• Exercise objective
Reproduce the first line of the entries that follow and each later line, word for word, ending with the one containing "along the [010]".

• Record set
First-principles data

Ca2LuS3 in P-3m1 by DFT-r2SCAN (remark: without LO-TO splitting) => ω_max(Γ) 313 1/cm
trigonal Ge3Ga3Sb3SeS2 in P31m, trigonal by rVV10 => lowest ω_opt(Γ) (< 0 if imaginary) 50.92 1/cm
orthorhombic GaAl2Sb3 in C222_1, orthorhombic by GW (G0W0@r²SCAN) => calculated minimum direct energy gap 1.615 eV
tetragonal BeCdGeO4 in I-4, tetragonal by MACE-MPA-0+D3(BJ) (machine-learned potential) => elastic tensor component C44 55.31 GPa, Poisson's ratio from the Hill-averaged bulk and shear moduli 0.289, polycrystalline longitudinal sound velocity 5.608 km s⁻¹, polycrystalline shear wave velocity 3.054 km s⁻¹, ΘD (elastic) 440.1 K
Crystal	Space group	Case	observed	Method	Remark	Atomic volume [Å3/atom]
Fe$_{2}$Co$_{2}$Pd$_{4}$As$_{3}$P	Fmm2, no. 42	-	-	PBEsol	-	13
Pb$_{3}$S$_{2}$Se	P6$_{3}$/mmc, no. 194	-	-	PET-OMat-S (machine-learned potential)	-	34
β-Li3N	P63/mmc	-	Li3N (P6/mmm): volume = 11.36 Å³/atom (diffraction)	HSE06	-	8
Pb$_{2}$ZrO$_{2}$Se$_{2}$	I4/mmm, no. 139	+3% strain applied along the [110] axis	-	HSE06	-	21
NaClF	I4/mmm, no. 139	-	-	PBEsol	-	17
TiIr$_{2}$B$_{4}$	Immm, no. 71	-	-	PBEsol	-	9
Hf$_{4}$Zr$_{2}$FeAs$_{2}$	Amm2, no. 38	-1% strain applied along the [010] axis	-	SOGGA	-	18
RhCoAl	Fmmm, no. 69	-	-	SevenNet-0 (machine-learned potential)	doubtful: it relaxed to a cell whose proportions differ from the given one's by over 8%	15
C1 Na4 Se1 Sr1	P-6m2	-	-	MACE-MPA-0 (machine-learned potential)	doubtful: it relaxed to a cell whose proportions differ from the given one's by over 8%	26
hexagonal zirconium monoxide	-	-	ZrO (Fm-3m): volume = 12.33 Å³/atom (diffraction)	CHGNet 0.3.0 (machine-learned potential)	-	13
Hf$_{3}$RhCo$_{4}$Ir$_{4}$	P2/m, no. 10	-	-	r2SCAN	-	15
Ge	R-3m	-	Ge (Fd-3m): volume = 22.63 Å³/atom (diffraction)	HSE06	-	19
BeCd$_{3}$Zn$_{6}$S$_{10}$	Pm, no. 6	-	-	PBEsol	-	20
BaNiPb$_{2}$	Cmcm, no. 63	+0.5% strain applied along the [100] axis	-	HSE03	-	28
CeAgCd$_{2}$	Pm-3m, no. 221	-	-	PBEsol	-	22
SrLi$_{2}$Ag	Cmcm, no. 63	-	-	PET-OMat-S (machine-learned potential)	-	26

First-principles data

SiH3OH/Mo(111)
functional: RPBE//rev-vdW-DF2
remark: the same calculation in rev-vdW-DF2 missed its lab check on binding energies
harmonic free energy of adsorption at 10 Pa (200 °C): 0.10 eV
harmonic free energy of adsorption at 10 Pa (300 °C): 0.35 eV
harmonic free energy of adsorption at 10 Pa (400 °C): 0.60 eV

Computed values

formula & symmetry & case & theory & result \\
\hline
VS2 & R3m, No. 160 & - & r2SCAN+rVV10 & theoretical Eg 0.00 eV \\
Cd(C4H4N2)(SCN)2 & P21/m & - & r2SCAN+D4 & theoretical Eg 2.78 eV \\
InTe2 & C2/m & - & r2SCAN+rVV10 & modulus of elasticity in shear 12 GPa; Young's modulus (Y) 32 GPa \\
HfNbB3 & Cmcm, No. 63 & (101) surface plane & r²SCAN & γ_surf 3.13 J m-2 \\
Ba2Bi2O5 & P21/c, No. 14 & - & r²SCAN & STH level depth 1.05 eV; EST (hole) 0.38 eV \\
Cu2CdSiTeSe3 & Cm & (001) surface & r2SCAN+rVV10 & γ_surf 0.43 J m-2 \\
La17LuSc6O36 & P1, No. 1 & - & HSE06 & mean atomic volume 16.2 Å^3/atom \\
CuPS & Pnma, No. 62 & - & HSE06 & theoretical minimum direct band gap 0.71 eV \\
KHg & P-1 & (100) surface & the study of adsorption in HSE06 (starting from r2SCAN's structures) & hybrid-DFT (HSE06) adsorption energy for *H 0.30 eV \\
SrGaSnH & P3m1 & - & r2SCAN+rVV10 & bulk modulus B0 46 GPa \\
Sc2S & R-3m & - & r2SCAN+rVV10 & bulk modulus B0 78 GPa \\
Rb4SiS4 & P42/nmc & neutral Si vacancy, Si-rich & r2SCAN+rVV10 & formation enthalpy 5.09 eV \\
AgGeSiP3 & Cc, No. 9 & - & HSE06 & net spin moment 0.00 μB per atom \\
Sc2Ni3P4 & P-4m2, No. 115 & (104) surface plane, no spin & r²SCAN & γ_surf 1.29 J m-2 \\
PdPt6Cu & Fm-3m, No. 225 & neutral platinum vacancy (V_Pt) & r2SCAN with the RPA's correction & formation energy of a neutral Pt vacancy including the random phase approximation correction 1.46 eV \\
ZrTi2Ge & P42/n, No. 86 & - & r²SCAN & ⟨γ⟩_Wulff 1.827 J m-2; relative area of the most exposed facet family in the Wulff construction 24 %; flatness of the equilibrium crystal habit 1; Wulff shape elongation 1.04; particle sphericity from the Wulff construction 0.97; energy of formation for a particle 5 nanometres in size -0.244 eV per atom \\
Ba2Sc2O5 & Ima2, No. 46 & - & HSE06 & theoretical Eg 4.20 eV \\
Pt6CuSn & Fm-3m, No. 225 & (110) surface plane & r²SCAN & electron work function 4.89 eV \\
GdTa3O9 & Pnma, No. 62 & - & r²SCAN & formation energy -3.28 eV per atom \\
HfMoSb4 & Cm, No. 8 & - & r2SCANh & mean atomic volume 22.9 Å^3/atom \\
SrRh3Zn2 & P6/mmm, No. 191 & (21-30) surface plane & r2SCAN+rVV10 & γ_surf 1.74 J m-2 \\
NdNi2Sn2 & P4/nmm & - & r²SCAN & formation energy -0.55 eV per atom \\
Zn2Ti3O8 & P63mc, No. 186 & - & HSE06 & theoretical minimum direct band gap 4.12 eV \\
SrGe(PO4)2 & C2/m, No. 12 & - & r2SCAN+rVV10 & theoretical density 4.04 g/cc; energy above the convex hull of competing phases -26 meV/atom; E_coh 5.59 eV per atom \\
BeAl2SiN4 & Pc, No. 7 & (210) surface plane & r²SCAN & ionisation potential from a semi-local functional 6.44 eV; χ (semilocal DFT) 0.70 eV \\
Cd2Zn2TeSe3 & C2, No. 5 & silver substitutional on cadmium (Ag_Cd) & r2SCAN+rVV10, against HSE06's band edges & acceptor CTL w.r.t. VBM 0.57 eV; trap depth of the deepest defect level, relative to the nearest band edge 0.57 eV; defect PL peak position 1.05 eV; classical capture barrier 1.81 eV \\
CdAlSbTe & R3m, No. 160 & - & HSE06 with spin-orbit coupling where it matters, at 300 K & hole density-of-states effective mass (HSE06) 0.35 mₑ \\
Ca4HfN4 & P-1, No. 2 & - & G₀W₀@r2SCAN (with r2SCAN's spin-orbit coupling added) & smallest direct bandgap in single-shot GW (G₀W₀) with spin–orbit effects 2.44 eV; theoretical energy of the minimum direct gap above Eg in G₀W₀ with SO coupling 0.13 eV \\
CdZn2Te2S & Cmc21, No. 36 & start: r²SCAN & G₀W₀@r2SCAN & min. Eg^dir (G0W0, r2SCAN start) 2.45 eV; energy of the minimum direct gap above Eg in r²SCAN-based G₀W₀ 0.00 eV \\
Sc2SiS & Cmcm, No. 63 & neutral sulfur vacancy (V_S), S-rich & r²SCAN & formation enthalpy 4.55 eV \\
Y2Mo3Si4 & P21/c, No. 14 & (011) surface plane & r²SCAN & electron work function 3.44 eV \\
Ba24Cr7O44(SO4) & Cm, No. 8 & - & r²SCAN & formation energy -2.62 eV per atom \\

• Your response
First-principles data

Ca2LuS3 in P-3m1 by DFT-r2SCAN (remark: without LO-TO splitting) => ω_max(Γ) 313 1/cm
trigonal Ge3Ga3Sb3SeS2 in P31m, trigonal by rVV10 => lowest ω_opt(Γ) (< 0 if imaginary) 50.92 1/cm
orthorhombic GaAl2Sb3 in C222_1, orthorhombic by GW (G0W0@r²SCAN) => calculated minimum direct energy gap 1.615 eV
tetragonal BeCdGeO4 in I-4, tetragonal by MACE-MPA-0+D3(BJ) (machine-learned potential) => elastic tensor component C44 55.31 GPa, Poisson's ratio from the Hill-averaged bulk and shear moduli 0.289, polycrystalline longitudinal sound velocity 5.608 km s⁻¹, polycrystalline shear wave velocity 3.054 km s⁻¹, ΘD (elastic) 440.1 K
Crystal	Space group	Case	observed	Method	Remark	Atomic volume [Å3/atom]
Fe$_{2}$Co$_{2}$Pd$_{4}$As$_{3}$P	Fmm2, no. 42	-	-	PBEsol	-	13
Pb$_{3}$S$_{2}$Se	P6$_{3}$/mmc, no. 194	-	-	PET-OMat-S (machine-learned potential)	-	34
β-Li3N	P63/mmc	-	Li3N (P6/mmm): volume = 11.36 Å³/atom (diffraction)	HSE06	-	8
Pb$_{2}$ZrO$_{2}$Se$_{2}$	I4/mmm, no. 139	+3% strain applied along the [110] axis	-	HSE06	-	21
NaClF	I4/mmm, no. 139	-	-	PBEsol	-	17
TiIr$_{2}$B$_{4}$	Immm, no. 71	-	-	PBEsol	-	9
Hf$_{4}$Zr$_{2}$FeAs$_{2}$	Amm2, no. 38	-1% strain applied along the [010] axis	-	SOGGA	-	18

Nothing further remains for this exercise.